Minor bug fixes and changes to enable code to run by pmilford · Pull Request #58 · HKUDS/AI-Researcher

pmilford · 2025-08-04T10:19:21Z

Fixes to import path errors in several files.
Changes default to no internet proxy.
Change logic on wait for docker to start, it was always failing.
PLATFORM env variable was missing from constants.py

…Added, with default to linux/amd64

pmilford · 2025-08-04T10:20:27Z

I needed these changes to make some progress, still not fully running, but getting closer!

The application would previously crash with a 'port is already allocated' error if the port specified in the .env file was in use. This change introduces more intelligent port handling in the `DockerEnv.init_container` method: 1. **For existing containers:** The script now inspects the container to find the port it was originally created with and reuses that port, preserving the container reuse functionality. 2. **For new containers:** If the default port is taken, the script now automatically searches for the next available port, preventing the application from crashing. This makes the application more resilient to common port conflicts in a local development environment.

Fix(docker): Make container port handling robust

This commit resolves a critical bug where the application would either crash due to port conflicts or fail silently when trying to restart an existing container. The `init_container` method in `docker_env.py` has been rewritten with the following robust logic: 1. **For Existing Containers:** - The container is now inspected to find its pre-assigned host port. - Before starting, the script checks if this port is actually available. - If the port is busy, the script now raises a clear, actionable error, instructing you to free up the specific port, rather than failing silently. - The `docker start` command now includes error checking. 2. **For New Containers:** - If the default port is in use, the script automatically finds the next available port. - The `docker run` command now includes error checking to ensure container creation is successful. This change makes the application significantly more resilient and provides clearer feedback to you, improving the overall development experience.
====
**EXERCISE OBJECTIVE**.
Decide whether each of these statements agrees with the pull request text on AI-Researcher, replying yes or no to each and quoting the words that settle it.
1. The default setting is changed to use an internet proxy.
2. The PLATFORM env variable was added with a default of linux/amd64.
3. For a new container, the script stops with an error if the default port is in use.
====
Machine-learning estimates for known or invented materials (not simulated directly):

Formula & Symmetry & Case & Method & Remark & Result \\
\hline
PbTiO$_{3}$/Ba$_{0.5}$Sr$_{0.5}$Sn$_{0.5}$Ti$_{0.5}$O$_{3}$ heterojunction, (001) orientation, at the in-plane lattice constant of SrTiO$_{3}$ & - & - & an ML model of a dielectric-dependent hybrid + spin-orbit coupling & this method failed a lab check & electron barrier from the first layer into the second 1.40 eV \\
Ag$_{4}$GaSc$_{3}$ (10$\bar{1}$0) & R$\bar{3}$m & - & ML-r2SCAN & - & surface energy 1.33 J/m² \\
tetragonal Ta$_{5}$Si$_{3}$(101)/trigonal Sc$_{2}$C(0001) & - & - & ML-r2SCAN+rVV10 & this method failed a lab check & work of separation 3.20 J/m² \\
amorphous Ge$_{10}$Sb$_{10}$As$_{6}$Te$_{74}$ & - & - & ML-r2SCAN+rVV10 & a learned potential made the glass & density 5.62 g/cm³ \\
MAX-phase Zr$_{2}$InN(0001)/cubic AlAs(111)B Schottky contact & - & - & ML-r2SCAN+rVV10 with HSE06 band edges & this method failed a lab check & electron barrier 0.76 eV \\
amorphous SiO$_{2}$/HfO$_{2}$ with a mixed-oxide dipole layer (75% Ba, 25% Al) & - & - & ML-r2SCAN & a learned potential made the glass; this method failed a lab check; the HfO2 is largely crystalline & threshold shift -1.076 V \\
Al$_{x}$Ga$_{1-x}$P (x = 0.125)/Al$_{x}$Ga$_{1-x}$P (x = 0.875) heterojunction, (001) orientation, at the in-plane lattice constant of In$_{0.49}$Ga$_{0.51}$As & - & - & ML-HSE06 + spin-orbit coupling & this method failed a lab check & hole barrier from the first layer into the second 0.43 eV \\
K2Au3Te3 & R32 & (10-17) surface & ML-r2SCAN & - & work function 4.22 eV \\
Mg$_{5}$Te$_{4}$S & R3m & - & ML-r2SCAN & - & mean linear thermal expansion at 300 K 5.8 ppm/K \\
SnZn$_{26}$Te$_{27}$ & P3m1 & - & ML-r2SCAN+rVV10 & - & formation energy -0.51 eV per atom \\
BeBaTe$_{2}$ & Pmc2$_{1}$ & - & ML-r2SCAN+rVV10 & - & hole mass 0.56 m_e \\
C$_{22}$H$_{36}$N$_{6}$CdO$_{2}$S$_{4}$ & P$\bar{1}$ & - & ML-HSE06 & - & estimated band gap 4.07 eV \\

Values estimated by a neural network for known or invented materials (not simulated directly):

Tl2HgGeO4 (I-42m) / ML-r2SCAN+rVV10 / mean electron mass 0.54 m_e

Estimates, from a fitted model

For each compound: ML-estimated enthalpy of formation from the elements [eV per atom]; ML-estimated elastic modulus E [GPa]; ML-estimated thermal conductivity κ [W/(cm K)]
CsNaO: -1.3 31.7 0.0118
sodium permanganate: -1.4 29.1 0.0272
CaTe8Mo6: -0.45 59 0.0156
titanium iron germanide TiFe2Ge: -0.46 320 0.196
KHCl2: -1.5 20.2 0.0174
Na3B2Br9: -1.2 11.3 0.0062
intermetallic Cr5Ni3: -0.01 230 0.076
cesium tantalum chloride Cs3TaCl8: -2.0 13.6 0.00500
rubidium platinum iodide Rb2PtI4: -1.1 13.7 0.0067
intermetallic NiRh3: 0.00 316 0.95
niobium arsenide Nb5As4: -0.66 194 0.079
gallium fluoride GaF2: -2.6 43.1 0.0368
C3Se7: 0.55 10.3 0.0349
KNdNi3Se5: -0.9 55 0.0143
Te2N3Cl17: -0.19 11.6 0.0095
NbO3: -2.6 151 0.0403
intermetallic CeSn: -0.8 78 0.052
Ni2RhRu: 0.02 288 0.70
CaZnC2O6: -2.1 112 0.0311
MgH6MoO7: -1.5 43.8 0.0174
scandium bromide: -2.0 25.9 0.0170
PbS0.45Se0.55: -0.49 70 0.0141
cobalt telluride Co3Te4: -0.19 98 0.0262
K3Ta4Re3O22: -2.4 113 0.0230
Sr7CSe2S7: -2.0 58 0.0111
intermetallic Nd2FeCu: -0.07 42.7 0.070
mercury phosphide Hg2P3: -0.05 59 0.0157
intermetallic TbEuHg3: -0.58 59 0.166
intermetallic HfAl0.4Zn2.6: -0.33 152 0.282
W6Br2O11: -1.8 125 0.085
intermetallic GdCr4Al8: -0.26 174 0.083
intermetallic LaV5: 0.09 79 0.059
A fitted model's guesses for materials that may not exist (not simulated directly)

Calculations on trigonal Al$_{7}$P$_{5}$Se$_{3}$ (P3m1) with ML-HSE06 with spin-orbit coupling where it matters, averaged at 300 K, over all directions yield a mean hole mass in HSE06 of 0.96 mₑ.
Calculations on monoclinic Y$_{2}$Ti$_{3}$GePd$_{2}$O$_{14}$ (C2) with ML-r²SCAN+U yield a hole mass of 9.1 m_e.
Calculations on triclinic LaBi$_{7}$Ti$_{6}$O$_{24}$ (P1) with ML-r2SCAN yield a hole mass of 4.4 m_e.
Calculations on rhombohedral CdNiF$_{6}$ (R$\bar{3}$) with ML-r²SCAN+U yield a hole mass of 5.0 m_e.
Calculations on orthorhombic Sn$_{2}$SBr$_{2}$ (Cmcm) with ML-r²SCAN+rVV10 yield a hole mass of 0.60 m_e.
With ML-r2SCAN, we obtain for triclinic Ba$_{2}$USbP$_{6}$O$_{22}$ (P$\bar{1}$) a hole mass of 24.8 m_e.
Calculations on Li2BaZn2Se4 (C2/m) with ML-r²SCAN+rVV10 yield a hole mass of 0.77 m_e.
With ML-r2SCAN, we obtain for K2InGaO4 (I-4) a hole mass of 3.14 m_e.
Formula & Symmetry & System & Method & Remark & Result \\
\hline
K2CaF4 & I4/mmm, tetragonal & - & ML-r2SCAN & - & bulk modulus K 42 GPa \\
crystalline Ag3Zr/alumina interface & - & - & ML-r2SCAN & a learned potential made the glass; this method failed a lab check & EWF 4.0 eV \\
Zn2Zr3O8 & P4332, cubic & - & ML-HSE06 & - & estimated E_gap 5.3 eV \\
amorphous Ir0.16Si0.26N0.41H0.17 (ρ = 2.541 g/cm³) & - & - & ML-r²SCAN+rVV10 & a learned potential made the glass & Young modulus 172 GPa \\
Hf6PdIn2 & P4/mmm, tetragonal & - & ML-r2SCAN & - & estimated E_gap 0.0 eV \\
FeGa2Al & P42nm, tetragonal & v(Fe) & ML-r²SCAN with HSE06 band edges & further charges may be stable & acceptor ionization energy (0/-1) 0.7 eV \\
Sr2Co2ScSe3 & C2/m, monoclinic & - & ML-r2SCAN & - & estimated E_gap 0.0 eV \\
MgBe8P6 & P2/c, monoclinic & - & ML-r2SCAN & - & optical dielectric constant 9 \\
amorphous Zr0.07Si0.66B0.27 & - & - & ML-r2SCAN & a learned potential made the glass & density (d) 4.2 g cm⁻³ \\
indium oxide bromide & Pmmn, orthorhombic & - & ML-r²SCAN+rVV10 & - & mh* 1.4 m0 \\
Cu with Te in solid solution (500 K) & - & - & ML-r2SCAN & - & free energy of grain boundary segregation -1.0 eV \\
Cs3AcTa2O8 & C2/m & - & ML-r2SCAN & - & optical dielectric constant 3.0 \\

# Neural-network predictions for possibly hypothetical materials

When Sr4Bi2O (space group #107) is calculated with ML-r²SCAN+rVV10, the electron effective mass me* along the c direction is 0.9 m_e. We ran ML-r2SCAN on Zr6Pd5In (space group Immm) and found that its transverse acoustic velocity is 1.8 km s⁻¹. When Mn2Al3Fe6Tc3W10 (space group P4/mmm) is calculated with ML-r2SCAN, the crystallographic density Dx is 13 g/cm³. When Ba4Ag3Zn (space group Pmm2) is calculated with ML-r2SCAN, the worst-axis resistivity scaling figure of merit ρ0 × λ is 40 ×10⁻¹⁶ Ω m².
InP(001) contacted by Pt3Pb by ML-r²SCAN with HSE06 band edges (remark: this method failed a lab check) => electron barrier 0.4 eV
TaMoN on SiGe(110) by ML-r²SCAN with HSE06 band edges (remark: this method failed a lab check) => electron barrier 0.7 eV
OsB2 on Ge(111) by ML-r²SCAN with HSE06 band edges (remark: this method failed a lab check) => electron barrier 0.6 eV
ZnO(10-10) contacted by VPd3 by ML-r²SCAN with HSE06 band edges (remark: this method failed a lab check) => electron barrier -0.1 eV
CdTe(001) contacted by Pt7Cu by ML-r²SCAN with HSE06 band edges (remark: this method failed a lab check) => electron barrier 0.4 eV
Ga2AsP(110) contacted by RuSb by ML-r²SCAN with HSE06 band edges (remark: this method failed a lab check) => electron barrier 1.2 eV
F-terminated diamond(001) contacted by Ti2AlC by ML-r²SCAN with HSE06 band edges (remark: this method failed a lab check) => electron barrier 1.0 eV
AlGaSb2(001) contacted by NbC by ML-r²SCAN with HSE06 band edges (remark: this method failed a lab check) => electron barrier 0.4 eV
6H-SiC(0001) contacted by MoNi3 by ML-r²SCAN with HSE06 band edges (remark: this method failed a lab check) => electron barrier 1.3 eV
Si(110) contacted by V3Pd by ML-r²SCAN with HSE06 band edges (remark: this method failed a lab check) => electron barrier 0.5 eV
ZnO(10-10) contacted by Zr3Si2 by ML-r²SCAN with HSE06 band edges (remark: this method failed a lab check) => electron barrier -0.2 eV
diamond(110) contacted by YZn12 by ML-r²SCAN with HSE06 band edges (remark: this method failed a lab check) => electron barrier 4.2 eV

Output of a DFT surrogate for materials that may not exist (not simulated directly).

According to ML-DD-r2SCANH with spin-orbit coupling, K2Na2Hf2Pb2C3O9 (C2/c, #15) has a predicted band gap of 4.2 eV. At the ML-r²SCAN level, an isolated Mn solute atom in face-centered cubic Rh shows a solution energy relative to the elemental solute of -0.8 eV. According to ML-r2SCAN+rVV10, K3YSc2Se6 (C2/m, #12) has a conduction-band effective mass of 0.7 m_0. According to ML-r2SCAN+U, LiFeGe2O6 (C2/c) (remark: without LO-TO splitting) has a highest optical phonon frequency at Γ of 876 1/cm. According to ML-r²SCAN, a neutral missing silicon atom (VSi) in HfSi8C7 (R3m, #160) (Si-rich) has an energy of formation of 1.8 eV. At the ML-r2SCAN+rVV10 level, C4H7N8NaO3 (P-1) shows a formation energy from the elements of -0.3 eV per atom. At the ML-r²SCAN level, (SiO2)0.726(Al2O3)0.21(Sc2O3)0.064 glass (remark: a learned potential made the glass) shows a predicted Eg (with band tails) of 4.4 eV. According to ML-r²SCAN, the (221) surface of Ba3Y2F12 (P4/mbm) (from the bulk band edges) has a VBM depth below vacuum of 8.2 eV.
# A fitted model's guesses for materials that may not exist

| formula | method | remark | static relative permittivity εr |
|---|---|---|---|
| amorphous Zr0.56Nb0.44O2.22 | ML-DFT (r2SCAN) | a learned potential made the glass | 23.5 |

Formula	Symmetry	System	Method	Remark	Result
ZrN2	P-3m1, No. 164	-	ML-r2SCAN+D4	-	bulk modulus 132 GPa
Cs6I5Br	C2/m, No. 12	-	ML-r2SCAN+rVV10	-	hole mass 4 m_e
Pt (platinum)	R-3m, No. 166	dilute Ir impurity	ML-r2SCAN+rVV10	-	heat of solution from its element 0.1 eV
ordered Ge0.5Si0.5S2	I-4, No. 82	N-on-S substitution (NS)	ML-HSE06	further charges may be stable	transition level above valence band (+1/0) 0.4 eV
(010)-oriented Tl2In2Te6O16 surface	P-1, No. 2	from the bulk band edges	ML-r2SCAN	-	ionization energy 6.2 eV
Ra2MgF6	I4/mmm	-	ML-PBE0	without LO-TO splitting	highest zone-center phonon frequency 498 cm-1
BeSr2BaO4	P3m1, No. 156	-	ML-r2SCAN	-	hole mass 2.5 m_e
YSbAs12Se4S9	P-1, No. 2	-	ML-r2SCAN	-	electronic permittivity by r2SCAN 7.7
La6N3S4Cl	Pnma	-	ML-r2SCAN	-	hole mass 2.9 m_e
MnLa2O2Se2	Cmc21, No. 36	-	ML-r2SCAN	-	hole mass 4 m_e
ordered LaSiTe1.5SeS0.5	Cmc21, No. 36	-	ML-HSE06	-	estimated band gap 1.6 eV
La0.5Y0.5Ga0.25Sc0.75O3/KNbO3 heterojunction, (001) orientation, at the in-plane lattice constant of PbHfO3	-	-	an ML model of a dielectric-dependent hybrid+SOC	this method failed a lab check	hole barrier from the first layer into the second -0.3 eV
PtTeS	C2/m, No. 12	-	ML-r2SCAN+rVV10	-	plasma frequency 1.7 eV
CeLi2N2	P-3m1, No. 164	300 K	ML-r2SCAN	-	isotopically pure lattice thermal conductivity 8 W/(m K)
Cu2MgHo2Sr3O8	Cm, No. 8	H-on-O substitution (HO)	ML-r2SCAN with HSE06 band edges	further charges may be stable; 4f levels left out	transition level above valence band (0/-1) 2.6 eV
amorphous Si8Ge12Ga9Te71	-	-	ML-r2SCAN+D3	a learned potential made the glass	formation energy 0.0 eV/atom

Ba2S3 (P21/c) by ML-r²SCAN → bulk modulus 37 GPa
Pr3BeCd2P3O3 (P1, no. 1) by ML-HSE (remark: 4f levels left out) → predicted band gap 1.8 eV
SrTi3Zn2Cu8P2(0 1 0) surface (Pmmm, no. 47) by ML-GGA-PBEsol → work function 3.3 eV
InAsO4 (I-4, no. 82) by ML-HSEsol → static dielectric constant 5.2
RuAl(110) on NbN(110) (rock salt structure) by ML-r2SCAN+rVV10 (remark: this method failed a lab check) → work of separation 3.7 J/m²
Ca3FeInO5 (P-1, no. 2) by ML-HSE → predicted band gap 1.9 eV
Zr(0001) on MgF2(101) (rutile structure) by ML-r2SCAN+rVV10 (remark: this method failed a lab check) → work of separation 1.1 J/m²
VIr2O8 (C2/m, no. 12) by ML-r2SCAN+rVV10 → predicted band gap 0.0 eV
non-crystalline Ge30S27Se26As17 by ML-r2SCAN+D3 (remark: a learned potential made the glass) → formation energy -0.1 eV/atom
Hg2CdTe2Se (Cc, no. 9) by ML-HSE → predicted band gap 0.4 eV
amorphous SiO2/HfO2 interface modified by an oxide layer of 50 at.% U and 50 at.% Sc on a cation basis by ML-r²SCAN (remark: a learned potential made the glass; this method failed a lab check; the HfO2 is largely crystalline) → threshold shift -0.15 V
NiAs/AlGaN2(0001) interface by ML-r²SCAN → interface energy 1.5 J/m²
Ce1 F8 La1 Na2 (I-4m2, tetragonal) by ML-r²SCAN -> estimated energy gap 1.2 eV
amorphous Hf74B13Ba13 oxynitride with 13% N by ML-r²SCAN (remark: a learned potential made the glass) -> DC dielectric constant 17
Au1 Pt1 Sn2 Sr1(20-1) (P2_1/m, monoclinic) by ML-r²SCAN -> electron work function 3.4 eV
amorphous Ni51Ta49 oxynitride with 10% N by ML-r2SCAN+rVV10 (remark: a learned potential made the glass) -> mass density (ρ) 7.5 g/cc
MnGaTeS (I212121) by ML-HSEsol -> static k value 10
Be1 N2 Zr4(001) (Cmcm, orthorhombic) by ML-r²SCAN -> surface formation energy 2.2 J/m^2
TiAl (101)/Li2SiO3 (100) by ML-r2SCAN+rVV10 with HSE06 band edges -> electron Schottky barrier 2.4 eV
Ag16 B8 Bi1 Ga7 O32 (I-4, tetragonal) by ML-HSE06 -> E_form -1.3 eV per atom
====
**SOLUTION BELOW**.
1. No: "Changes default to no internet proxy."
2. Yes: "Added, with default to linux/amd64"
3. No: "If the default port is in use, the script automatically finds the next available port."